Exercise brief – From the data below, set down exactly the lines between the one holding "SrHfPt2 (P4/mmm) by" and the one holding "CdInAlSe3Te (P1), +1.2%", inclusive, and no others.

Data for analysis –
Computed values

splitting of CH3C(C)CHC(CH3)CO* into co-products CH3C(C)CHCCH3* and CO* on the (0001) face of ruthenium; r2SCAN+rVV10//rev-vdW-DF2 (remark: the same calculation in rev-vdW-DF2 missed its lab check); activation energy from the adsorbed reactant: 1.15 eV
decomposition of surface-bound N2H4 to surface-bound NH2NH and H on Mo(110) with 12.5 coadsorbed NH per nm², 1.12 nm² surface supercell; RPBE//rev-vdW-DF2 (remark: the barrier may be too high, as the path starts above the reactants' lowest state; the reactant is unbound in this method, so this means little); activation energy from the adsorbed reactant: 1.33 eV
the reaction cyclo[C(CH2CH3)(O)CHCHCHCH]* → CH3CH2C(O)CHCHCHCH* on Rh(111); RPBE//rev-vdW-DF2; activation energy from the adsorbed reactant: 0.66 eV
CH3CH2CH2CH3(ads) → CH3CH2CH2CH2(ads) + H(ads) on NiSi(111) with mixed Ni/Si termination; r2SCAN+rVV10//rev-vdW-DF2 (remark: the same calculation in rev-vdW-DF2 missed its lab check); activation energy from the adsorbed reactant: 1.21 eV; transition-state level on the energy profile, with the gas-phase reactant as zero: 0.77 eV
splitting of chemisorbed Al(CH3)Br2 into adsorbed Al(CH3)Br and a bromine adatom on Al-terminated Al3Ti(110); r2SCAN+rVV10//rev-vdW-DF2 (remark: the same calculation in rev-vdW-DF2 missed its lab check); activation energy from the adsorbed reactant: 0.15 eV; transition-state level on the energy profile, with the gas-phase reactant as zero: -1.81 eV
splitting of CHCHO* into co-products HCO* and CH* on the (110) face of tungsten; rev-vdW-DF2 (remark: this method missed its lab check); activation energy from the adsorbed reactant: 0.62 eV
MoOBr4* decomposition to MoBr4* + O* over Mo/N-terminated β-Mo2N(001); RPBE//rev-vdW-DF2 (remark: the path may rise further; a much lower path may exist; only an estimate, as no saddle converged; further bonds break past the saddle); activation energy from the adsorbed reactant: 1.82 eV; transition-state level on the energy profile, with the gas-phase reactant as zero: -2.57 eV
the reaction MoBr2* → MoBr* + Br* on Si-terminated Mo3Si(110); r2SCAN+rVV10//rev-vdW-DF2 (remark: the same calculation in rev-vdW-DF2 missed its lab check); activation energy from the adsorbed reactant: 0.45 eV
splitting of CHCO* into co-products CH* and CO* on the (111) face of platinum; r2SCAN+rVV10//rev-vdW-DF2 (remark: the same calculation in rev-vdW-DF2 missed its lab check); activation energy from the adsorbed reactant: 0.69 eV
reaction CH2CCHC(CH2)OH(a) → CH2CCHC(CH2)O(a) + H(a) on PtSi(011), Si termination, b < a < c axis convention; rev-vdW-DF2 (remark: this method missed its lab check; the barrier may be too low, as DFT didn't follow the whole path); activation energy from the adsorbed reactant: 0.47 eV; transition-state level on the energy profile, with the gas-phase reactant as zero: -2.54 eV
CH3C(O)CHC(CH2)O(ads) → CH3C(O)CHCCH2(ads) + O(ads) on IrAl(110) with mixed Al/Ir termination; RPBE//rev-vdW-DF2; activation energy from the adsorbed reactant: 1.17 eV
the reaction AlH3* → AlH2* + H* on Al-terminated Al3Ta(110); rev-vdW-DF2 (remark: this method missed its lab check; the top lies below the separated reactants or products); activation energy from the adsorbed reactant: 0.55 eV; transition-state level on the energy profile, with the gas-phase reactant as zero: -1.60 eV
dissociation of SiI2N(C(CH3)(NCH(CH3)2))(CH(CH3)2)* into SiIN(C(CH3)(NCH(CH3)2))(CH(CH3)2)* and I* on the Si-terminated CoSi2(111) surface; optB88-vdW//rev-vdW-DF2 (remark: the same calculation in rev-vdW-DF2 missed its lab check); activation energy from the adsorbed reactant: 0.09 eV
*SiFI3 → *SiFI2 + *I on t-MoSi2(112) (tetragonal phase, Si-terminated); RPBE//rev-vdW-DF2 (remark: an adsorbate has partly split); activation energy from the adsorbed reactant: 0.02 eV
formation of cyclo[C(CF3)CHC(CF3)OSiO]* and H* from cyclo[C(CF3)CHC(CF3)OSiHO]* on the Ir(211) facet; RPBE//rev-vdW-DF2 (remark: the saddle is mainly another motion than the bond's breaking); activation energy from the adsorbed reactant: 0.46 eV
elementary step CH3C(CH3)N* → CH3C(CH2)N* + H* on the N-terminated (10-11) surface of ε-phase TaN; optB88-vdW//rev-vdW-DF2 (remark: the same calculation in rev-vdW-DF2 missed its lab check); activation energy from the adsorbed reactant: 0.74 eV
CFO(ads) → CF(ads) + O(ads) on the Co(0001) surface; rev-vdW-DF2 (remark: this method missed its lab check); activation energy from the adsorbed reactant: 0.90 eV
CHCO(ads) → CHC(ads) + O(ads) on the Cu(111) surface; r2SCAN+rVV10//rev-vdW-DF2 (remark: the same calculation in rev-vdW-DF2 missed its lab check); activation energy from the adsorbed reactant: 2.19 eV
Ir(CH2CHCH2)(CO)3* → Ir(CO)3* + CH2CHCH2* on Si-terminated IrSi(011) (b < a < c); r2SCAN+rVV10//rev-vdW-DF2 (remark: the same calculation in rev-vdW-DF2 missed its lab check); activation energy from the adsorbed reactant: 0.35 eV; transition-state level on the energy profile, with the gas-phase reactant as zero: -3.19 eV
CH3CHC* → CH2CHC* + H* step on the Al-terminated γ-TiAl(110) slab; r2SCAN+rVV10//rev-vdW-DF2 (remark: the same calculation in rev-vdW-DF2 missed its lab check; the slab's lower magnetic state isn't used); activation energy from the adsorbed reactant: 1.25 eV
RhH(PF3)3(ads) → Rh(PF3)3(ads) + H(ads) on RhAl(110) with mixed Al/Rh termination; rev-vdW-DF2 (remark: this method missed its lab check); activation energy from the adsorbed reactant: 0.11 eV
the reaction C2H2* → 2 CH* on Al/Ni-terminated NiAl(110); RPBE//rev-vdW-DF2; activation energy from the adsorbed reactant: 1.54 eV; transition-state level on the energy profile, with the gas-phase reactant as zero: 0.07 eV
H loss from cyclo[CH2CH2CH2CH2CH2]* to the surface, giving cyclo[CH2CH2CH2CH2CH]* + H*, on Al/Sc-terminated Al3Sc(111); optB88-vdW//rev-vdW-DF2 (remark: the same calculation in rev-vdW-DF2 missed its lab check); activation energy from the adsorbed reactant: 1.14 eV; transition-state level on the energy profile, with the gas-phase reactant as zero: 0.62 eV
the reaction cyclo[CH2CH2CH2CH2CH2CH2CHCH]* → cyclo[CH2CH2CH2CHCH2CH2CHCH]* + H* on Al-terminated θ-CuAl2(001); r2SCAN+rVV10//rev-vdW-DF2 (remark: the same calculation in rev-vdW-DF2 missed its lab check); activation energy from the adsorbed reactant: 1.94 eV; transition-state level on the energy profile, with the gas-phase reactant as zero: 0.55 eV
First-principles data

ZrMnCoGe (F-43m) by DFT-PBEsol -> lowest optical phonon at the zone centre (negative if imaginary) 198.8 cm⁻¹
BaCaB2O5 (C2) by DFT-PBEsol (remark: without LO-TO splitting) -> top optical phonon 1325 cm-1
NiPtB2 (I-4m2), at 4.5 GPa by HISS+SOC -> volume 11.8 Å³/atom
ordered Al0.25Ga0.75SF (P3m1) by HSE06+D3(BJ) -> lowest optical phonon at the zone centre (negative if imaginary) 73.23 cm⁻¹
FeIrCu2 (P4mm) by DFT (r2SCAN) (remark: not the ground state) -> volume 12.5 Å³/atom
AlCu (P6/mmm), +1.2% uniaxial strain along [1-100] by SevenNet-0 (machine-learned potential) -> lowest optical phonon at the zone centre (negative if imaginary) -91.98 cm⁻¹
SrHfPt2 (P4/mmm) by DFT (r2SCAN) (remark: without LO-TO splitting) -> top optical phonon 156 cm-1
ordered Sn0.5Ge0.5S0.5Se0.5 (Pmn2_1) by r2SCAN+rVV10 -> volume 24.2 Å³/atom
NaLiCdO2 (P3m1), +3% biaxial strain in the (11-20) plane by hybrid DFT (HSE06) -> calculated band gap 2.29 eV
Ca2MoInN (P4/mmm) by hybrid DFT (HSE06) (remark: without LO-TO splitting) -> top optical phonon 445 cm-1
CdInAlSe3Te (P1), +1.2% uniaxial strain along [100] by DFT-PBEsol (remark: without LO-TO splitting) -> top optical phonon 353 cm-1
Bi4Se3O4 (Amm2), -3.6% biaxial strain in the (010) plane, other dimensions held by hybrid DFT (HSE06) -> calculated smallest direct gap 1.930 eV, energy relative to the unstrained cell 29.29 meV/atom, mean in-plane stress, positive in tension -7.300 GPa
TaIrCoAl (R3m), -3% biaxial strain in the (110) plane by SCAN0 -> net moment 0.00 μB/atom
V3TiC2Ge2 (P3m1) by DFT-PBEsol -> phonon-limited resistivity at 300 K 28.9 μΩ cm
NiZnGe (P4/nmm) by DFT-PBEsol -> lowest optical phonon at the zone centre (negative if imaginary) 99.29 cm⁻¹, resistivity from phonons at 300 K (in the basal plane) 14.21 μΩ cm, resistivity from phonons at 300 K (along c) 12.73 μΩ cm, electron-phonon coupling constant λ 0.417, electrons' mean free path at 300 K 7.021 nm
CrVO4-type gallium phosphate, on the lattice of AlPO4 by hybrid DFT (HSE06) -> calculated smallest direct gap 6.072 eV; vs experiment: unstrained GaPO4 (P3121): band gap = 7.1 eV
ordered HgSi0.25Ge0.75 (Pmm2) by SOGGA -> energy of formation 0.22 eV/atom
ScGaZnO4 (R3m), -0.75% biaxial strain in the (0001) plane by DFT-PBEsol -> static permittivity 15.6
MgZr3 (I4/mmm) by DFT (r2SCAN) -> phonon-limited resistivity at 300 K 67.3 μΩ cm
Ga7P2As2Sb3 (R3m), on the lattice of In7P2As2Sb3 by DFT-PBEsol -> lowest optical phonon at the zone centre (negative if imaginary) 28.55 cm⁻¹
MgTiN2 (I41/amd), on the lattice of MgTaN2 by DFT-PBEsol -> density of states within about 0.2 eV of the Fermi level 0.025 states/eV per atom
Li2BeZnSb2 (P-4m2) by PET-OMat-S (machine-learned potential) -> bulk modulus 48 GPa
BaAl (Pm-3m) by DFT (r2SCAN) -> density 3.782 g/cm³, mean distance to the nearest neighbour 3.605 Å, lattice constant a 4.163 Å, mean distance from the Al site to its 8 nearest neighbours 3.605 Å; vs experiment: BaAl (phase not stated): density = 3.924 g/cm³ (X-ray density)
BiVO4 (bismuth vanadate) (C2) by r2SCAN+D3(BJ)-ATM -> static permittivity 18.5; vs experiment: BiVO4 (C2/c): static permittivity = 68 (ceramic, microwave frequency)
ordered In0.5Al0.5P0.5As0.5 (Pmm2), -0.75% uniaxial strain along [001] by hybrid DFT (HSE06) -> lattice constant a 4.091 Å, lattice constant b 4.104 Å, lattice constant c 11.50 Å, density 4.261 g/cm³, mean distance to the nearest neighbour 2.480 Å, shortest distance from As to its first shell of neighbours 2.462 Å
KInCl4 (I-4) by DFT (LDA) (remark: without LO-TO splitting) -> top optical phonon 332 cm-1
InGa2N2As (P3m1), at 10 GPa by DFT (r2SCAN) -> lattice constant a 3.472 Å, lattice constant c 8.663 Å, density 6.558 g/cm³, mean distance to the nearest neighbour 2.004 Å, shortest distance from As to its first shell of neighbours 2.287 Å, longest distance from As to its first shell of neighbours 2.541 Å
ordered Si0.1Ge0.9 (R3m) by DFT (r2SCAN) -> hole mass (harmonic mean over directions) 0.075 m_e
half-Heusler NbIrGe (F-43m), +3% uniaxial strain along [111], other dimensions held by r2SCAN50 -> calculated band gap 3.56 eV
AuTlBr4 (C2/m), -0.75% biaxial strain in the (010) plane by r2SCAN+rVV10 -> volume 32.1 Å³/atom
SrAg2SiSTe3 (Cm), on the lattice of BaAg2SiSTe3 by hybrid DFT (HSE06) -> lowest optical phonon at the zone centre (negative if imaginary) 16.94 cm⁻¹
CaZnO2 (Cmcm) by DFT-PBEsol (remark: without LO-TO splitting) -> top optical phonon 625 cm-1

Exercise response –
SrHfPt2 (P4/mmm) by DFT (r2SCAN) (remark: without LO-TO splitting) -> top optical phonon 156 cm-1
ordered Sn0.5Ge0.5S0.5Se0.5 (Pmn2_1) by r2SCAN+rVV10 -> volume 24.2 Å³/atom
NaLiCdO2 (P3m1), +3% biaxial strain in the (11-20) plane by hybrid DFT (HSE06) -> calculated band gap 2.29 eV
Ca2MoInN (P4/mmm) by hybrid DFT (HSE06) (remark: without LO-TO splitting) -> top optical phonon 445 cm-1
CdInAlSe3Te (P1), +1.2% uniaxial strain along [100] by DFT-PBEsol (remark: without LO-TO splitting) -> top optical phonon 353 cm-1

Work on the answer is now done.